Until September 2017, car emissions testing in Europe was limited to laboratory testing that did not fully represent the level of pollutant emissions from new car models. Car buyers therefore could not compare petrol and diesel models or makes due to insufficient reliable, publicly available data on realistic driving conditions.

Then, in September 2017, the European Commission started to implement new emissions testing procedures that combined improved laboratory tests and new emissions testing procedures based on real driving situations.

Thanks to the Real-Driving Emission (RDE) test and the Worldwide Light vehicle Test Procedure (WLTP), car buyers can check emissions levels of nitrogen oxides (NOx) and particulates for new vehicles on the market.
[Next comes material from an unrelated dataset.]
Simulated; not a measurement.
{"formula": "NbOI2", "space_group": "C2", "property": "band gap", "method": {"name": "HSE06, without phonons or spin–orbit coupling, but for the values that name the coupling", "program": "dft", "known_error": "We have no test on such crystals, and in our tests on other compounds of early transition metals HSE06 was usually wider than the measured gap, mostly an edge of absorption, by 0.4 to 1.0 eV."}, "notes": ["The change that spin–orbit coupling makes to the gap is from HSE06 made self-consistent with it.", "Coordinates of k are in the reciprocal axes of the conventional cell."], "structure": {"cell": {"a": 15.341, "b": 3.898, "c": 7.527, "beta": 105.36}, "sites": [["Nb", "4c", 0.0005, 0, 0.2924], ["O", "4c", 0.0008, 0.4703, 0.2877], ["I", "4c", 0.1275, 0.9622, 0.0677], ["I", "4c", 0.1546, 0.9665, 0.5856]], "relaxed_in": "r²SCAN+rVV10", "starting_structure": "a calculated one from the Materials Project"}, "values": {"band_gap_eV": 1.69, "gap_type": "indirect", "valence_top_at": "zone-boundary point k = (1, 0, 0)", "conduction_bottom_at": "zone-boundary point k = (1, 0, −0.5)", "least_direct_gap_eV": 1.76, "least_direct_gap_at": "zone-boundary point k = (1, 0, 0)", "band_gap_with_spin_orbit_eV": 1.62, "least_direct_gap_with_spin_orbit_eV": 1.69}, "measured": ["Measured on NbI2O (C2): optical gap 1.74 eV (nanostructure, 100 nm, optical absorption)."], "ground_state": {"method": "r²SCAN+rVV10", "program": "dft", "energy_above_hull_meV_per_atom": 0, "band_gap_eV": 1.06, "band_gap_with_spin_orbit_eV": 1.01, "magnetic_order": "none"}, "run_times": {"this_property": ["HSE06 single point with band energies, 2 runs (8 atoms): 18 s (30 k-points, bands at 1 k-point) and 50 s (80 k-points, bands at 4 k-points) on 16 vCPUs (AMD EPYC).", "HSE06+SOC single point with band energies (8 atoms, 30 k-points, bands at 1 k-point): 2.1 min on 16 vCPUs (AMD EPYC).", "Together these used 52 vCPU-minutes."]}}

In addition, from September 2019, car manufacturers are required to publish emissions testing results of all new cars certified as ‘Euro 6d-temp’, in conditions equivalent to driving in the real world as well as in the laboratory.

Some independent organisations are also making information available based on their own, similar test procedures. The German equivalent of the UK’s AA (Automobile Association), the ADAC, found that while the NOx emissions limits set out in the latest European legislation (Euro 6 standard) are not yet fuel-neutral and are higher for diesel than for petrol (80 mg/km as opposed to 60 mg/km), most diesel cars tested on the road are nevertheless well below the lower limit for petrol, as evidenced by the data outlined below:

Car emissions measured on the road | Source: ADAC

A number of these tests were done at low temperatures (between 0 and 8°C), a range at which some cars have previously not met the limits. The fact that these modern diesel cars were able to comfortably achieve very low levels of NOx in a variety of conditions also highlights the improvements that have been made, even since the introduction of the first Euro 6 cars in 2016.

With modern diesel and petrol cars now performing similarly, as regulations intended, consumers can compare vehicles based on their needs, rather than on the level of emissions these cars generate.

There has been growing concern regarding the increase in overall CO2 emissions from cars, partly due to the increase in sales of heavier SUVs (sport utility vehicles), but also due to the decline in sales of diesel cars, which emit less CO2.

Whenever it makes economic and practical sense to the buyer, and if there is little or no difference in pollutant emissions (information should be available in vehicle brochures from your dealer or online), choosing a new diesel car will help bring down CO2 emissions levels in comparison with a petrol car’s performance – a ‘win-win’ for buyers and the climate.